__Task instructions__: In the selected excerpt about the misbehaving LCD backlight, what color does the pilot light turn when there's no signal?

1. When switched on, it lights up and presents a normal display
FOR ONE SECOND, then goes dark for 3 seconds, lights up again for
one second and then goes dark permanently. Power cycling repeats
the same behavior over and over.

2. It detects the video and sync inputs. The pilot light stays
green as long as there's a signal input (even when the screen
goes dark by itself as described) and turns amber when there's no
signal.

3. The LCD panel syncs and displays correctly even when the
screen goes dark by itself. I verified this with an improvised
backlight. It is only the backlight that is misbehaving.

4. The light/dark cycle is caused by the 3.3V ENA signal from the
control board to the inverter coming on and off. It's too regular
to be a thermal issue.

5. All power supply voltages (17V, 5V & 3.3V) are OK. The control
board controls the inverter with *one-way* ENA and DIM signals.
There is no feedback from the inverter to the control board.

__Data below__:
low. MgO's was about 3 eV too low, and that of an oxide of Al and Ti 1.5 eV too high. So a change in the barrier for electrons between insulators was no better than predicting none. Where our DFT code holds a lanthanide's 4f shell in the core, it uses pslibrary's PAW files with an added f projector. That projector was set by agreement with VASP, so a repeat in VASP isn't wholly independent.", "caveats": ["The learned potential treated Tm as Lu. DFT has Tm with its 4f shell in the core, so the edges leave out any 4f levels.", "By our own rule, a cell is partly crystallised if its cations' strongest Bragg peak is over half a perfect crystal's. Glassy ones have 0.15 to 0.4 of it, and some lie between.", "The hybrid's gaps of these glasses can miss those of real films by about 2 eV either way. Silica's is 9.9 eV against a measured 8.9 (Afanas'ev and Stesmans, 2000), and MgO's barriers on GaN are 2.3 eV for holes and 0.1 for electrons, against a measured 1.2 and 2.8 (Supardan and colleagues, 2019)."], "against_photoemission": "This very pair wasn't compared. In the check's ZnO on GaN, the barrier for holes is 0.71 eV below one group's measured value. Nitrogen moves the valence edge, and this design may miss by another amount.", "quench_ps": 13.8, "partly_crystallised": false, "strongest_bragg_peak_of_the_cations": 0.282, "barriers_ev": {"electrons": -0.422, "holes": 0.299}, "r2scan_gap_at_one_k_point_ev": 1.714, "largest_force_left_ev_angstrom": 0.075, "structure_from_learned_potential": {"lattice_angstrom": [[9.567, 5.524, 0.0], [-9.567, 5.524, 0.0], [0.0, 0.0, 48.958]], "sites_fractional": [["Ga", 0.9963, 0.4958, 0.573], ["Ga", 0.1653, 0.8315, 0.5715], ["Ga", 0.9973, 0.9976, 0.5732], ["Ga", 0.1672, 0.3316, 0.5748], ["Ga", 0.3324, 0.6671, 0.5718], ["Ga", 0.3336, 0.1649, 0.5751], ["Ga", 0.498, 0.4997, 0.5731], ["Ga", 0.6655, 0.8314, 0.572], ["Ga", 0.5006, 0.0028, 0.5715], ["Ga", 0.667, 0.3365, 0.5729], ["Ga", 0.8289, 0.6647, 0.5737], ["Ga", 0.833, 0.1658, 0.5734], ["N", 0.1633, 0.6628, 0.5598], ["N", 0.3319, 0.9993, 0.5595], ["N", 0.1656, 0.1651, 0.5611], ["N", 0.3304, 0.4982, 0.5604], ["N", 0.4995, 0.834, 0.5596], ["N", 0.4983, 0.3325, 0.5603], ["N", 0.6646, 0.6647, 0.5597], ["N", 0.8325, 0.9996, 0.56], ["N", 0.6689, 0.17, 0.56], ["N", 0.8335, 0.5015, 0.56], ["N", 0.9965, 0.8312, 0.5603], ["N", 0.001, 0.3314, 0.5607], ["Ga", 0.1661, 0.6659, 0.5198], ["Ga", 0.3332, 0.0007, 0.5199], ["Ga", 0.167, 0.1667, 0.5208], ["Ga", 0.3327, 0.4991, 0.5203], ["Ga", 0.5, 0.8335, 0.5197], ["Ga", 0.4995, 0.3329, 0.5204], ["Ga", 0.6664, 0.666, 0.5199], ["Ga", 0.8335, 0.0003, 0.5201], ["Ga", 0.6675, 0.1676, 0.52], ["Ga", 0.8334, 0.5004, 0.5201], ["Ga", 0.9991, 0.833, 0.5201], ["Ga", 0.0006, 0.333, 0.5205], ["N", 0.0, 0.5, 0.507], ["N", 0.1667, 0.8333, 0.507], ["N", 0.0, 0.0, 0.507], ["N", 0.1667, 0.3333, 0.507], ["N", 0.3333, 0.6667, 0.507], ["N", 0.3333, 0.1667, 0.507], ["N", 0.5, 0.5, 0.507], ["N", 0.6667, 0.8333, 0.507], ["N", 0.5, 0.0, 0.507], ["N", 0.6667, 0.3333, 0.507], ["N", 0.8333, 0.6667, 0.507], ["N", 0.8333, 0.1667, 0.507], ["Ga", 0.0, 0.5, 0.467], ["Ga", 0.1667, 0.8333, 0.467], ["Ga", 0.0, 0.0, 0.467], ["Ga", 0.1667, 0.3333, 0.467], ["Ga", 0.3333, 0.6667, 0.467], ["Ga", 0.3333, 0.1667, 0.467], ["Ga", 0.5, 0.5, 0.467], ["Ga", 0.6667, 0.8333, 0.467], ["Ga", 0.5, 0.0, 0.467], ["Ga", 0.6667, 0.3333, 0.467], ["Ga", 0.8333, 0.6667, 0.467], ["Ga", 0.8333, 0.1667, 0.467], ["N", 0.1667, 0.6667, 0.4539], ["N", 0.3333, 1.0, 0.4539], ["N", 0.1667, 0.1667, 0.4539], ["N", 0.3333, 0.5, 0.4539], ["N", 0.5, 0.8333, 0.4539], ["N", 0.5, 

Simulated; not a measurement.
{"formula": "WO3", "space_group": "P4/ncc", "property": "phonon spectrum", "method": {"name": "harmonic phonons by finite displacements in r²SCAN", "program": "Our DFT code for the forces and phonopy 4.13 for the interpolation, with our own scripts for the force constants and sums", "known_error": "In our tests of r²SCAN, 11 of 136 crystals with a measured structure had an imaginary mode, and in 7 crystals whose lowest mode was at 20i to 73i cm⁻¹, VASP's lay within 9 cm⁻¹ of it."}, "notes": ["The force constants are from frozen waves at 8 distinct wavevectors, on a superlattice that is at least 14 Å across.", "The LO–TO splitting is from Born charges and ε∞ found by perturbation theory in our DFT code with r²SCAN.", "The zone's boundary is listed only where a wave doubles the cell.", "The dispersion's lines are in the reciprocal axes of the conventional cell, and run from Γ up to the wave that doubles the primitive cell. A point with * is interpolated, which is least sure for the lowest branches, and can make a real mode imaginary. At ζ = 0 the longitudinal modes have their shift for that direction.", "A negative frequency is an imaginary one.", "The values leave out spin–orbit coupling.", "The remaining notes are on the crystal's structure and ground state.", "The gap in r²SCAN is typically 20 to 30% too narrow, by our tests."], "caution": "Some of these results are doubtful; see the notes after them.", "structure": {"origin_choice": 2, "cell": {"a": 5.221, "c": 7.947}, "sites": [["W", "4c", 0.25, 0.25, 0.2141], ["O", "4c", 0.25, 0.25, 0.4953], ["O", "8f", 0.0441, 0.9559, 0.25]], "relaxed_in": "r²SCAN", "starting_structure": "a calculated one from the Materials Project"}, "values": {"has_imaginary_modes": true, "most_imaginary_frequency_cm-1": -124, "most_imaginary_at": "Γ", "highest_frequency_cm-1": 1077, "optical_frequencies_at_gamma_cm-1": [-124, -124, -103, -103, 33, 33, 98, 98, 133, 162, 178, 213, 242, 242, 247, 250, 254, 257, 257, 299, 299, 320, 320, 342, 351, 351, 351, 377, 377, 421, 421, 475, 478, 574, 574, 591, 591, 599, 616, 831, 835, 882, 1037, 1038, 1077], "frequencies_at_zone_boundary_cm-1": {"Z": [-106, -106, -106, -106, 60, 60, 60, 60, 104, 104, 150, 150, 150, 150, 169, 169, 226, 226, 252, 252, 285, 285, 285, 285, 336, 336, 336, 336, 371, 371, 403, 403, 403, 403, 476, 476, 582, 582, 582, 582, 608, 608, 870, 870, 1026, 1026, 1058, 1058], "M": [-56, -56, -48, -48, -18, -18, 88, 88, 179, 179, 211, 211, 216, 216, 241, 241, 307, 307, 307, 307, 308, 308, 313, 313, 321, 321, 368, 368, 369, 369, 414, 414, 428, 428, 440, 440, 530, 530, 557, 557, 830, 830, 840, 840, 986, 986, 1050, 1050], "A": [-47, -47, -47, -47, 134, 134, 134, 134, 142, 142, 142, 142, 239, 239, 239, 239, 282, 282, 282, 282, 309, 309, 309, 309, 368, 368, 368, 368, 385, 385, 385, 385, 435, 435, 435, 435, 545, 545, 545, 545, 843, 843, 843, 843, 1023, 1023, 1023, 1023], "X": [83, 83, 130, 130, 132, 132, 155, 155, 157, 157, 178, 178, 190, 190, 222, 222, 270, 270, 271, 271, 295, 295, 311, 311, 312, 312, 354, 354, 389, 389, 404, 404, 429, 429, 445, 445, 596, 596, 613, 613, 820, 820, 832, 832, 994, 994, 1052, 1052], "R": [102, 102, 102, 102, 146, 146, 146, 146, 172, 172, 172, 172, 212, 212, 212, 212, 242, 242, 242, 242, 294, 294, 294, 294, 362, 362, 362, 362, 387, 387, 387, 387, 438, 438, 438, 438, 605, 605, 605, 605, 830, 830, 830, 830, 1028, 1028, 1028, 1028]}, "dispersion_cm-1": {"(ζ, 0, 0)": {"ζ = 0": [-124, -103, -103, 0, 0, 0, 33, 33, 98, 98, 133, 162, 178, 213, 234, 242, 247, 250, 254, 257, 257, 292, 299, 299, 320, 342, 344, 351, 351, 377, 377, 421, 421, 424, 475, 478, 574, 574, 591, 599, 616, 831, 835, 882, 933, 1037, 1038, 1077], "ζ = 1/4*": [38, 69, 80, 81, 81, 96, 101, 102, 125, 132, 158, 182, 204, 218, 227, 238, 244, 262, 263, 266, 276, 289, 313, 322, 324, 327, 334, 357, 373, 378, 382, 413, 418, 426, 463, 467, 582, 596, 603, 619, 682, 831, 833, 870, 948, 1030, 1037, 1070], "ζ = 1/2": [83, 83, 130, 130, 132, 132, 155, 155, 157, 157, 178, 178, 190, 190, 222, 222, 270, 270, 271, 271, 295, 295, 311, 311, 312, 312, 354, 354, 389, 389, 404, 404, 429, 429, 445, 445, 596, 596, 613, 613, 820, 820, 832, 832, 994, 994, 1052, 1052]}, "(ζ, ζ, 0)": {"ζ = 0": [-124, -103, -103, 0, 0, 0, 33, 33, 98, 98, 133, 162, 178, 213, 234, 242, 247, 250, 254, 257, 257, 292, 299, 299, 320, 342, 344, 351, 351, 377, 377, 421, 421, 424, 475, 478, 574, 574, 591, 599, 616, 831, 835, 882, 933, 1037, 1038, 1077], "ζ = 1/4": [-61, -51, 2, 60, 114, 133, 145, 145, 151, 162, 169, 183, 195, 221, 229, 230, 269, 272, 274, 276, 305, 306, 307, 309, 318, 333, 343, 347, 348, 393, 402, 402, 425, 430, 452, 459, 557, 574, 595, 611, 767, 831, 832, 861, 965, 1014, 1042, 1063], "ζ = 1/2": [-56, -56, -48, -48, -18, -18, 88, 88, 179, 179, 211, 211, 216, 216, 241, 241, 307, 307, 307, 307, 308, 308, 313, 313, 321, 321, 368, 368, 369, 369, 414, 414, 428, 428, 440, 440, 530, 530, 557, 557, 830, 830, 840, 840, 986, 986, 1050, 1050]}, "(0, 0, ζ)": {"ζ = 0": [-124, -124, -103, -103, 0, 0, 0, 33, 33, 98, 98, 133, 162, 178, 213, 242, 242, 247, 250, 254, 257, 257, 299, 299, 320, 320, 351, 351, 351, 377, 377, 392, 421, 421, 475, 478, 574, 574, 591, 591, 599, 616, 835, 882, 1010, 1037, 1039, 1077], "ζ = 1/4*": [-118, -118, -102, -102, 29, 29, 51, 65, 65, 102, 102, 146, 148, 178, 208, 208, 216, 240, 251, 254, 268, 268, 299, 299, 326, 326, 346, 346, 357, 385, 386, 386, 416, 416, 475, 477, 576, 576, 588, 588, 602, 614, 849, 880, 1015, 1035, 1044, 1073], "ζ = 1/2": [-106, -106, -106, -106, 60, 60, 60, 60, 104, 104, 150, 150, 150, 150, 169, 169, 226, 226, 252, 252, 285, 285, 285, 285, 336, 336, 336, 336, 371, 371, 403, 403, 403, 403, 476, 476, 582, 582, 582, 582, 608, 608, 870, 870, 1026, 1026, 1058, 1058]}}, "density_of_states": {"bin_width_cm-1": 100, "percent_of_modes": [7, 17, 18, 20, 11, 6, 3, 1, 7, 2, 7], "percent_imaginary": 1.9}, "mean_frequency_cm-1": null, "zero_point_energy_meV_per_atom": null, "vibrational_entropy_J_per_K_mol_atoms": null, "isochoric_heat_capacity_J_per_K_mol_atoms": null}, "ground_state": {"method": "r²SCAN", "program": "our DFT code", "energy_above_hull_meV_per_atom": 5, "magnetic_order": "none"}, "notes_on_the_results": {"notes": ["There are imaginary modes at 6 of the 8 wavevectors that were calculated. The lowest calculated mode is 124i cm⁻¹ at Γ. It has 71% of its kinetic energy on O and 29% on W, and moves the atoms mostly perpendicular to c. O moves furthest. So the crystal would distort at 0 K, unless zero-point motion prevents it. Heat can make such a structure stable, which harmonic phonons can't show.", "The optical frequencies at Γ are without the shift of the longitudinal modes, which takes none above the highest.", "The sums over the modes don't count as values, since they need every mode to be real. With every imaginary mode, which is 1.9% of all, taken as a real one of the same size, the sums over the zone give a mean frequency of 394 cm⁻¹, a zero-point energy of 73.3 meV per atom, and at 298 K an entropy of 19.9 and a heat capacity of 18.3 J/(K·mol of atoms). The lowest gap in the spectrum runs from 478 to 530 cm⁻¹.", "The remaining notes are on the crystal's structure and ground state.", "The crystal lies 5 meV per atom above another structure of this formula, a measured one (COD 2106293) in space group P-1."]}, "run_times": {"this_property": ["Our DFT code, r²SCAN single point (16 atoms, 128 k-points): 14 s on 4 vCPUs (AMD EPYC).", "Our DFT code, r²SCAN single point, 46 runs: from 9 s (16 atoms, 128 k-points) to 59 s (64 atoms, 32 k-points) on 16 vCPUs, summing to 22 min.", "Our DFT code, r²SCAN DFPT permittivity and Born charges with their ground state (16 atoms, 64 k-points, 216-point k-mesh for the density and further k-points of its own for the field's response): 56 s on 16 vCPUs (AMD EPYC).", "phonopy, phonon spectrum and thermal properties from given force constants (16 atoms): 3 s on 4 vCPUs (AMD EPYC).", "phonopy, phonon density of states from given force constants (16 atoms): 3 s on 4 vCPUs (AMD EPYC).", "phonopy, phonon dispersion from given force constants (16 atoms): 2 s on 4 vCPUs (AMD EPYC).", "Together these used 6.1 vCPU-hours."]}}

__Answer section__: Amber.